Limits the number of tokens that are indexed per document and field.
type='hunspell'
Basic support for hunspell stemming. Hunspell dictionaries will be picked up from a dedicated hunspell directory on the filesystem (defaults to <path.conf>/hunspell). Each dictionary is expected to have its own directory named after its associated locale (language). This dictionary directory is expected to hold both the *.aff and *.dic files (all of which will automatically be picked up).
type='common_grams'
Generates bigrams for frequently occuring terms. Single terms are still indexed.
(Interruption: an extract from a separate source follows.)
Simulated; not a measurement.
{"material": "amorphous SiO₂/largely crystalline HfO₂ with an oxide layer of Ra, at 3.6×10¹⁴ cations/cm²", "family": "thinner and thicker dipole layers between amorphous silica and largely crystalline hafnia", "design": {"dopant": "Ra", "codopant": null, "share": 50, "cations": 4}, "added_cations_1e14_per_cm2": {"Ra": 3.63}, "method": "Learned potentials made this structure. NEP89 quenched the two films, and PET-MAD relaxed them, and then, with every mass set to 25 u, melted the middle of the stack at 5000 K, held it at 3200 K for 4.5 ps, cooled it to 1400 K in 9 ps and then to 100 K, and relaxed it. r²SCAN at 500 eV (PAW, Γ point, dipole correction) then relaxed it for up to 12 steps, towards 0.12 eV/Å. Atoms tagged 0 stayed where the potentials put them, and those tagged 2 moved as one body. The undoped stacks' and crystalline oxides' values were calculated beforehand in the DFT code, with the same PAW files. A threshold shift is the vacuum step of a blank, which is the same stack with a layer of HfO₂, less this stack's. The blank's layer has as many cations as this one. What HSE06 adds to the blank is taken from a blank with eight. No cell was tested for whether bonds still join the silica to the hafnia.", "check_against_measurements": "At this dose the method failed its check. With La, Al and Y, mean shifts from the blank were 0.165 V off, where predicting no shift gives 0.166, though the three came out in the measured order. From the stack with no layer, which wasn't the check's zero, they were 0.05 V off. The measured values were interpolated or scaled from other doses, and the other elements and quantities are unchecked at this one. No measured shift was compared for Ra.", "limits": "There is no silicon channel, gate metal or fixed charge, and the layer was put at the interface by hand. The potentials have no explicit long-range electrostatics. PET-MAD's energies favour large dipoles more than r²SCAN's do, so it probably exaggerates differences between layers. The slab's free faces can set its gap. The melt's height is fixed by an assumed volume for each oxide, which the added thickness mostly repeats.", "note": "This is one small glass. Its step scatters from glass to glass by 0.6 to 1.2 V, depending on the layer, so only the mean of many is a prediction. A state's shares are as the DFT code divides it among the atoms, and another division would give other shares.", "zero_of_the_shifts": "The blank only adds HfO₂ to HfO₂, which should shift nothing, yet its vacuum step lies 0.21 ± 0.05 V from that of the stack with no layer, for an unknown cause. So the zero of these shifts is unsure by about that much, and those from the blank were mostly more negative than the measured ones.", "threshold_shift_of_all_cells_V": {"mean": -0.875, "standard_error": 0.082, "cells": 128, "mean_from_the_stack_with_no_layer": -0.662}, "r2SCAN": {"vacuum_step_hafnia_less_silica_eV": -0.875, "slab_gap_eV": 3.919, "highest_filled_state_shares": {"O": 0.93, "Si": 0.02, "Hf": 0.04, "Ra": 0.01}, "lowest_empty_state_shares": {"O": 0.51, "Si": 0.04, "Hf": 0.35, "Ra": 0.1}, "threshold_shift_V": -0.244, "largest_force_left_eV_per_angstrom": 0.063, "dopants": {"Ra": {"effective_coordination_number": 5.81, "oxygen_bond_angstrom": 2.764, "share_of_its_oxygens_on_Si": 0.43, "share_of_its_oxygens_on_Hf": 0.83}}, "Si_O_Si_bridges": 43, "oxygens_on_one_Si": 10, "O_O_bonds": 0}, "HSE06_on_that_structure": {"vacuum_step_hafnia_less_silica_eV": -0.991, "slab_gap_eV": 4.992}, "structure_from_the_learned_potentials": {"cell_angstrom": [10.5, 10.5, 28.0], "elements": "O O O O Si O O Si O O O Si O O Si O O Si O O O O O O O O O O Si O Si O Si O O Si O Si O O O O Si O Si O O Si O O Si Si Si O O Si O O O O O Si Si O Si Si O Si Si Si O O O O O O O O O O O Hf Hf O Hf Hf O O O O O O O O O O O O O Hf O Hf O Hf O O O Hf O O O O Hf O O O O O Hf O Hf O Hf Hf Hf Hf Hf Hf Hf Hf O O O Hf Hf O O Hf O O O Hf O Hf O Ra Ra O Ra O Ra O", "tags": "10111101010011110011001101001001100010001001010101010111000000010100100111211111222121211122212122222212121112221111221211211111212212222222111211111111", "positions_angstrom": [[1.427, 2.144, 9.6], [8.316, 8.392, 5.436], [4.845, 1.259, 12.801], [8.342, 9.15, 9.932], [1.385, 2.774, 11.068], [8.556, 5.361, 13.017], [6.318, 6.711, 5.258], [4.307, 2.144, 11.626], [1.421, 1.264, 5.512], [4.256, 1.528, 10.108], [6.534, 1.057, 5.937], [5.37, 5.598, 5.949], [3.843, 9.456, 10.175], [4.336, 5.455, 9.783], [9.052, 3.918, 13.618], [5.097, 3.539, 11.428], [9.181, 1.003, 5.578], [1.27, 0.757, 8.809], [8.432, 2.949, 12.426], [8.334, 1.378, 10.217], [0.269, 9.429, 5.712], [5.67, 9.144, 5.744], [8.086, 7.644, 12.403], [3.002, 7.51, 8.767], [2.613, 5.385, 7.553], [6.366, 5.844, 11.49], [7.86, 4.992, 8.114], [8.038, 2.604, 7.294], [4.881, 5.138, 11.306], [3.978, 0.631, 5.712], [2.709, 4.539, 6.168], [8.821, 6.001, 10.286], [2.497, 8.616, 9.835], [3.137, 3.019, 6.466], [5.168, 0.045, 8.01], [8.206, 8.943, 8.337], [1.364, 9.788, 9.502], [0.126, 0.5, 6.095], [1.202, 4.577, 5.576], [2.591, 0.856, 7.882], [2.67, 2.372, 12.032], [9.595, 8.329, 7.758], [6.825, 8.054, 6.019], [3.79, 5.499, 12.454], [2.78, 1.459, 6.381], [1.357, 4.351, 11.286], [8.992, 4.563, 5.774], [7.962, 6.157, 11.7], [10.44, 6.802, 5.784], [8.057, 10.439, 12.258], [10.389, 5.257, 6.257], [1.759, 8.044, 12.717], [3.793, 6.082, 8.393], [0.168, 3.872, 13.738], [9.442, 3.608, 9.877], [7.719, 10.467, 10.679], [3.939, 5.173, 5.281], [8.042, 10.459, 7.771], [7.034, 8.044, 7.648], [0.086, 0.824, 7.708], [4.993, 6.322, 7.35], [9.786, 8.22, 6.143], [7.77, 4.099, 6.764], [6.154, 10.339, 10.443], [9.235, 4.966, 8.983], [4.81, 0.108, 9.584], [6.305, 4.276, 6.106], [5.329, 0.082, 6.387], [9.138, 2.512, 11.036], [7.97, 1.132, 6.659], [10.423, 5.112, 7.891], [1.86, 7.847, 11.108], [2.189, 1.756, 17.048], [0.504, 9.088, 13.056], [5.78, 7.063, 22.688], [9.912, 3.374, 19.006], [10.099, 1.747, 16.85], [4.722, 8.929, 17.037], [5.017, 0.145, 18.989], [7.586, 9.261, 17.813], [8.542, 1.811, 20.926], [1.822, 8.808, 22.314], [4.409, 0.059, 21.215], [7.615, 1.516, 17.504], [9.656, 3.561, 21.215], [5.602, 5.357, 18.574], [5.82, 5.306, 20.732], [2.65, 3.995, 15.012], [4.48, 5.173, 16.93], [7.06, 3.899, 18.132], [8.222, 7.057, 22.74], [2.97, 0.059, 22.739], [3.293, 5.31, 20.927], [9.836, 5.072, 17.049], [0.529, 7.061, 22.686], [1.693, 6.99, 18.05], [5.78, 3.559, 22.69], [0.572, 8.807, 20.729], [2.97, 3.559, 22.742], [1.822, 5.309, 22.314], [8.221, 0.058, 22.739], [7.074, 8.808, 22.316], [2.041, 10.277, 18.587], [1.822, 1.807, 22.315], [9.882, 7.101, 19.132], [0.57, 5.31, 20.728], [10.387, 9.012, 16.864], [0.719, 8.676, 18.626], [4.576, 7.054, 19.164], [3.293, 1.81, 20.926], [8.544, 8.808, 20.925], [8.542, 5.31, 20.924], [8.737, 3.333, 17.118], [3.117, 8.533, 13.354], [4.624, 3.512, 19.091], [9.942, 0.126, 18.975], [8.221, 3.56, 22.742], [5.82, 1.801, 20.732], [1.985, 4.794, 13.178], [0.57, 1.8, 20.73], [3.32, 3.53, 16.865], [6.809, 6.81, 17.964], [7.073, 1.807, 22.316], [5.886, 8.582, 18.584], [3.587, 0.184, 17.309], [0.537, 5.387, 18.602], [0.792, 1.76, 18.545], [9.046, 9.122, 13.24], [4.407, 3.56, 21.219], [5.976, 2.022, 18.586], [2.97, 7.058, 22.74], [5.821, 8.807, 20.732], [3.152, 10.233, 15.476], [9.659, 0.06, 21.213], [7.073, 5.309, 22.317], [3.293, 8.809, 20.925], [0.53, 3.561, 22.684], [4.408, 7.061, 21.216], [5.78, 0.06, 22.688], [0.529, 0.059, 22.686], [8.558, 9.701, 15.045], [8.908, 10.439, 17.068], [0.074, 1.96, 11.634], [9.658, 7.06, 21.213], [1.318, 6.633, 13.47], [5.263, 9.682, 13.858], [8.472, 7.004, 16.138], [1.902, 3.929, 18.24], [1.326, 1.181, 14.474], [8.431, 3.627, 15.105], [3.085, 7.226, 15.844], [4.73, 1.939, 16.983]]}, "structure_after_r2SCAN": {"cell_angstrom": [10.5, 10.5, 28.0], "elements": "O O O O Si O O Si O O O Si O O Si O O Si O O O O O O O O O O Si O Si O Si O O Si O Si O O O O Si O Si O O Si O O Si Si Si O O Si O O O O O Si Si O Si Si O Si Si Si O O O O O O O O O O O Hf Hf O Hf Hf O O O O O O O O O O O O O Hf O Hf O Hf O O O Hf O O O O Hf O O O O O Hf O Hf O Hf Hf Hf Hf Hf Hf Hf Hf O O O Hf Hf O O Hf O O O Hf O Hf O Ra Ra O Ra O Ra O", "tags": "10111101010011110011001101001001100010001001010101010111000000010100100111211111222121211122212122222212121112221111221211211111212212222222111211111111", "positions_angstrom": [[1.428, 2.204, 9.487], [8.316, 8.392, 5.436], [4.573, 1.293, 12.812], [8.303, 9.144, 9.926], [1.316, 2.896, 10.918], [8.66, 5.337, 12.912], [6.318, 6.711, 5.258], [4.252, 2.195, 11.571], [1.421, 1.264, 5.512], [4.2, 1.522, 10.078], [6.534, 1.057, 5.937], [5.37, 5.598, 5.949], [3.828, 9.439, 10.112], [4.356, 5.442, 9.753], [9.118, 3.853, 13.456], [5.184, 3.495, 11.338], [9.181, 1.003, 5.578], [1.27, 0.757, 8.809], [8.405, 2.93, 12.286], [8.304, 1.374, 10.078], [0.269, 9.429, 5.712], [5.67, 9.144, 5.744], [8.144, 7.634, 12.314], [3.036, 7.538, 8.658], [2.613, 5.385, 7.553], [6.431, 5.809, 11.419], [7.86, 4.992, 8.114], [8.038, 2.604, 7.294], [4.951, 5.099, 11.248], [3.978, 0.631, 5.712], [2.709, 4.539, 6.168], [8.878, 6.019, 10.236], [2.496, 8.588, 9.762], [3.137, 3.019, 6.466], [5.168, 0.045, 8.01], [8.206, 8.943, 8.337], [1.359, 9.794, 9.505], [0.126, 0.5, 6.095], [1.202, 4.577, 5.576], [2.591, 0.856, 7.882], [2.639, 2.606, 11.877], [9.595, 8.329, 7.758], [6.825, 8.054, 6.019], [3.86, 5.437, 12.381], [2.78, 1.459, 6.381], [1.253, 4.465, 11.122], [8.992, 4.563, 5.774], [8.017, 6.144, 11.641], [10.44, 6.802, 5.784], [8.127, 10.485, 12.169], [10.389, 5.257, 6.257], [1.938, 7.949, 12.553], [3.793, 6.082, 8.393], [0.23, 3.786, 13.543], [9.432, 3.584, 9.797], [7.697, 10.496, 10.623], [3.939, 5.173, 5.281], [8.042, 10.459, 7.771], [7.034, 8.044, 7.648], [0.086, 0.824, 7.708], [4.993, 6.322, 7.35], [9.786, 8.22, 6.143], [7.77, 4.099, 6.764], [6.119, 10.379, 10.476], [9.235, 4.966, 8.983], [4.78, 0.11, 9.575], [6.305, 4.276, 6.106], [5.329, 0.082, 6.387], [9.123, 2.474, 10.924], [7.97, 1.132, 6.659], [10.423, 5.112, 7.891], [1.85, 7.707, 10.94], [2.685, 1.496, 16.601], [0.727, 9.065, 12.845], [6.298, 6.806, 22.183], [10.398, 3.132, 18.568], [10.548, 1.535, 16.413], [5.412, 8.814, 16.443], [5.475, -0.126, 18.538], [8.186, 9.001, 17.578], [9.061, 1.554, 20.42], [2.341, 8.551, 21.809], [4.927, -0.197, 20.71], [8.047, 1.27, 17.026], [10.175, 3.304, 20.71], [6.117, 5.114, 18.051], [6.339, 5.049, 20.227], [2.876, 3.884, 14.747], [5.016, 4.846, 16.421], [7.554, 3.603, 17.866], [8.74, 6.8, 22.235], [3.488, -0.198, 22.234], [3.812, 5.053, 20.421], [10.366, 4.768, 16.586], [1.048, 6.804, 22.181], [2.19, 6.739, 17.487], [6.298, 3.302, 22.184], [1.091, 8.55, 20.224], [3.489, 3.302, 22.237], [2.34, 5.052, 21.809], [8.74, -0.198, 22.233], [7.593, 8.551, 21.81], [2.53, 10.018, 18.176], [2.341, 1.55, 21.809], [10.4, 6.845, 18.619], [1.089, 5.053, 20.223], [10.866, 8.83, 16.382], [1.225, 8.417, 18.098], [5.084, 6.801, 18.648], [3.812, 1.553, 20.42], [9.063, 8.551, 20.42], [9.06, 5.053, 20.419], [9.184, 3.099, 16.782], [3.381, 8.407, 12.956], [5.059, 3.252, 18.57], [10.451, -0.106, 18.522], [8.74, 3.304, 22.237], [6.339, 1.544, 20.227], [2.031, 4.705, 13.057], [1.088, 1.543, 20.225], [3.79, 3.274, 16.475], [7.257, 6.55, 17.338], [7.592, 1.55, 21.811], [6.412, 8.32, 18.054], [4.04, -0.09, 16.88], [1.063, 5.159, 18.098], [1.286, 1.535, 18.071], [9.264, 9.108, 12.941], [4.926, 3.303, 20.713], [6.419, 1.757, 18.093], [3.489, 6.802, 22.234], [6.34, 8.55, 20.227], [3.393, 9.793, 15.2], [10.177, -0.197, 20.708], [7.592, 5.052, 21.811], [3.812, 8.552, 20.42], [1.048, 3.304, 22.179], [4.927, 6.804, 20.71], [6.299, -0.197, 22.183], [1.048, -0.198, 22.181], [8.829, 9.558, 14.734], [9.368, 10.217, 16.695], [0.079, 1.947, 11.483], [10.177, 6.803, 20.708], [1.473, 6.594, 13.388], [5.575, 9.67, 13.581], [9.132, 6.782, 15.666], [2.381, 3.626, 17.859], [1.802, 0.952, 14.103], [8.508, 3.565, 14.913], [3.743, 6.958, 15.337], [5.198, 1.653, 16.474]]}, "run_times": ["melt and quench of 2 cells with the learned potential PET-MAD, 64 runs (152 atoms): 1,861 to 4,522 s each on 4 vCPUs (AMD EPYC, Intel Xeon).", "r²SCAN relaxation, 128 runs (152 atoms): 225 to 1,373 s each on 16 vCPUs (AMD EPYC, Intel Xeon).", "HSE06 single point, 4 runs (152 atoms): 377 to 443 s each on 16 vCPUs (AMD EPYC)."]}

It can be used as an alternative to the stop Token filter when we don’t want to completely ignore common terms.
Note
Either common_words or common_words_path must be given.
type='arabic_normalization' or type='persian_normalization'
type='type_as_payload'
Stores the type of every single token encoded as UTF-8 String as additional payload. This is currently not usable from within crate, so it has no effect on how fulltext search works on your tables.